**Requirement**
Lines of the data that contain the word "formation" are the ones to copy.

(Saved data entries)

+ + + +

CoRh₂Ni (I-4m2, #119), constrained to the CoRh₂Pt lattice / DFT (LDA) / density of states within about 0.2 eV of the Fermi level: 1.981 states/eV per atom / mean Fermi velocity: 2.041 10⁵ m/s / spin polarisation near the Fermi level: -12.72 % / largest spin moment on one atom: 1.745 μB
MgMoSe₄ (P2/c, #13) / vdW-DF2 / density of states within about 0.4 eV of the Fermi level: 0.495 states/eV per atom
Mg₄SeTe₃ (Pm, #6) / DFT (LDA) (remark: doubtful: it includes the strain energy of another functional's geometry) / energy of formation: -0.92 eV per atom
CaY₂GeO₆ (R-3, #148) / DFT-r2SCAN / calculated smallest direct gap: 5.358 eV
TiMoN2 (P312) / r²SCAN-L / density of states within about 0.4 eV of the Fermi level: 0.354 states/eV per atom
IrCu₂Al₃ (Cmmm, #65) / DFT-HSE06 / volume: 13.2 Å³ per atom
MgRh₃B (Pm-3m, #221) / vdW-DF3-opt1 / density of states within about 0.2 eV of the Fermi level: 0.784 states/eV per atom / shear modulus (Hill average): 102.5 GPa / Young's modulus (Hill average): 261.5 GPa / elastic constant C11: 407.9 GPa / elastic constant C12: 87.51 GPa / elastic constant C44: 75.40 GPa
Zn₃Si (Cmmm, #65) / BEEF-vdW / density of states within about 0.2 eV of the Fermi level: 0.288 states/eV per atom / mean Fermi velocity: 12.79 10⁵ m/s / shear modulus (Hill average): 12.61 GPa / Young's modulus (Hill average): 35.60 GPa / Poisson's ratio (Hill average): 0.411 / longitudinal speed of sound in a polycrystal: 3.739 km/s
Ca₄Pt (P2/m, #10) / DFT-PBEsol (remark: without LO-TO splitting) / top optical phonon: 212 cm⁻¹
RbMgCsF₄ (I4mm, #107), constrained to the RbMgTlF₄ lattice / DFT-PBEsol / static permittivity: 6.2
Nb₂SnS₂Se₄ (P3m1, #156) / r²SCAN+D3(BJ) / volume: 22.4 Å³ per atom
scheelite-type YVO₄ / DFT-HSE06 / volume: 11.7 Å³ per atom [experimental value: YVO4 (I41/amd): volume = 13.28 Å³/atom (diffraction)]
Al5AgSe8 (F-43m) / SCAN+rVV10 / volume: 21.6 Å³ per atom
In₆AlP₇ (R3m, #160) / DFT-PBEsol / transverse speed of sound in a polycrystal: 2.738 km/s / elastic Debye temperature: 312.5 K
CsLaTe2 (R3m), -2.4% uniaxial strain along [11-20] / DFT-HSE06 / lattice constant c: 27.20 Å / density: 5.055 g/cm³ / mean distance to the nearest neighbour: 3.385 Å / shortest distance from Cs to its first shell of neighbours: 3.819 Å / longest distance from Cs to its first shell of neighbours: 3.899 Å / mean transverse strain: 0.635 %
LaNbAl₄ (F-43m, #216) / rSCAN / calculated band gap: 0.00 eV
NbMo₇C₄ (P3m1, #156) / r²SCAN+D3(BJ)-ATM / volume: 12.6 Å³ per atom
MgCd₃Se₃S (R3m, #160) / DFT-HSE06 / calculated band gap: 2.09 eV
CdPtNiZn (I-4m2) / HSE12 / density of states within about 0.2 eV of the Fermi level: 0.235 states/eV per atom / mean Fermi velocity: 10.96 10⁵ m/s
Si-III, biaxially strained by +1.5% in the (110) plane / DFT-r2SCAN (remark: metallic, and in good metals electrons carry most of the heat; the lattice part leaves out scattering by electrons, so may be too high) / mean lattice thermal conductivity at 300 K: 36.02 W/(m K) / mean lattice thermal conductivity at 300 K with a single isotope of each element: 37.26 W/(m K) [experimental value: unstrained Si (Ia-3): thermal conductivity = 20 W/(m K) (polycrystal, 300 K, measured total)]
LaV2Si2C (P4/mmm) / DFT-PBEsol / resistivity at 300 K: 32.2 μΩ cm
Rb₂Mg₂AsSb (P4mm, #99) / DD-r²SCANH / calculated band gap: 2.10 eV
Sc₃Ni₂Cd (P4/mmm, #123) / DFT-r2SCAN (remark: without LO-TO splitting) / top optical phonon: 257 cm⁻¹
InGaAlAs₃ (Imm2, #44) / DFT (LDA) / energy of formation: -0.33 eV per atom
Sr3AuN (Pm-3m) / DFT-HSE06 / energy of formation: -0.51 eV per atom
Pd₂AgZn (P4/mmm, #123), constrained to the Au₂AgZn lattice / AM05 / density of states within about 0.2 eV of the Fermi level: 0.263 states/eV per atom
Pb₂Ca₂IBr₇ (Cm, #8) / r²SCAN+D3(BJ) / mean electron mass: 0.66 electron masses
Ruddlesden-Popper Ba2ZrO4 (I4/mmm), -1.5% biaxial strain in the (001) plane / DFT-r2SCAN / static permittivity: 29.3
BaTiPb₂O₆ (P4mm, #99) / PBEsol0 / calculated band gap: 2.23 eV
FeNi3B2 (Fmm2) / DFT-HSE06 (remark: not the ground state) / density of states within about 0.2 eV of the Fermi level: 0.309 states/eV per atom / spin polarisation near the Fermi level: -40.49 % / largest spin moment on one atom: 3.111 μB
NiCu₂ (I4/mmm, #139), -2.4% [110] uniaxial strain / vdW-DF-C09 / density of states within about 0.2 eV of the Fermi level: 0.660 states/eV per atom / mean Fermi velocity: 4.533 10⁵ m/s / energy relative to the unstrained cell: 1.759 meV/atom / uniaxial stress, positive in tension: -1.857 GPa
Pd3Cu2Ge (Cmmm) / PET-MAD-S 1.6 (machine-learned potential) (remark: without LO-TO splitting) / top optical phonon: 211 cm⁻¹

+ + + +

**Your solution**
Mg₄SeTe₃ (Pm, #6) / DFT (LDA) (remark: doubtful: it includes the strain energy of another functional's geometry) / energy of formation: -0.92 eV per atom
InGaAlAs₃ (Imm2, #44) / DFT (LDA) / energy of formation: -0.33 eV per atom
Sr3AuN (Pm-3m) / DFT-HSE06 / energy of formation: -0.51 eV per atom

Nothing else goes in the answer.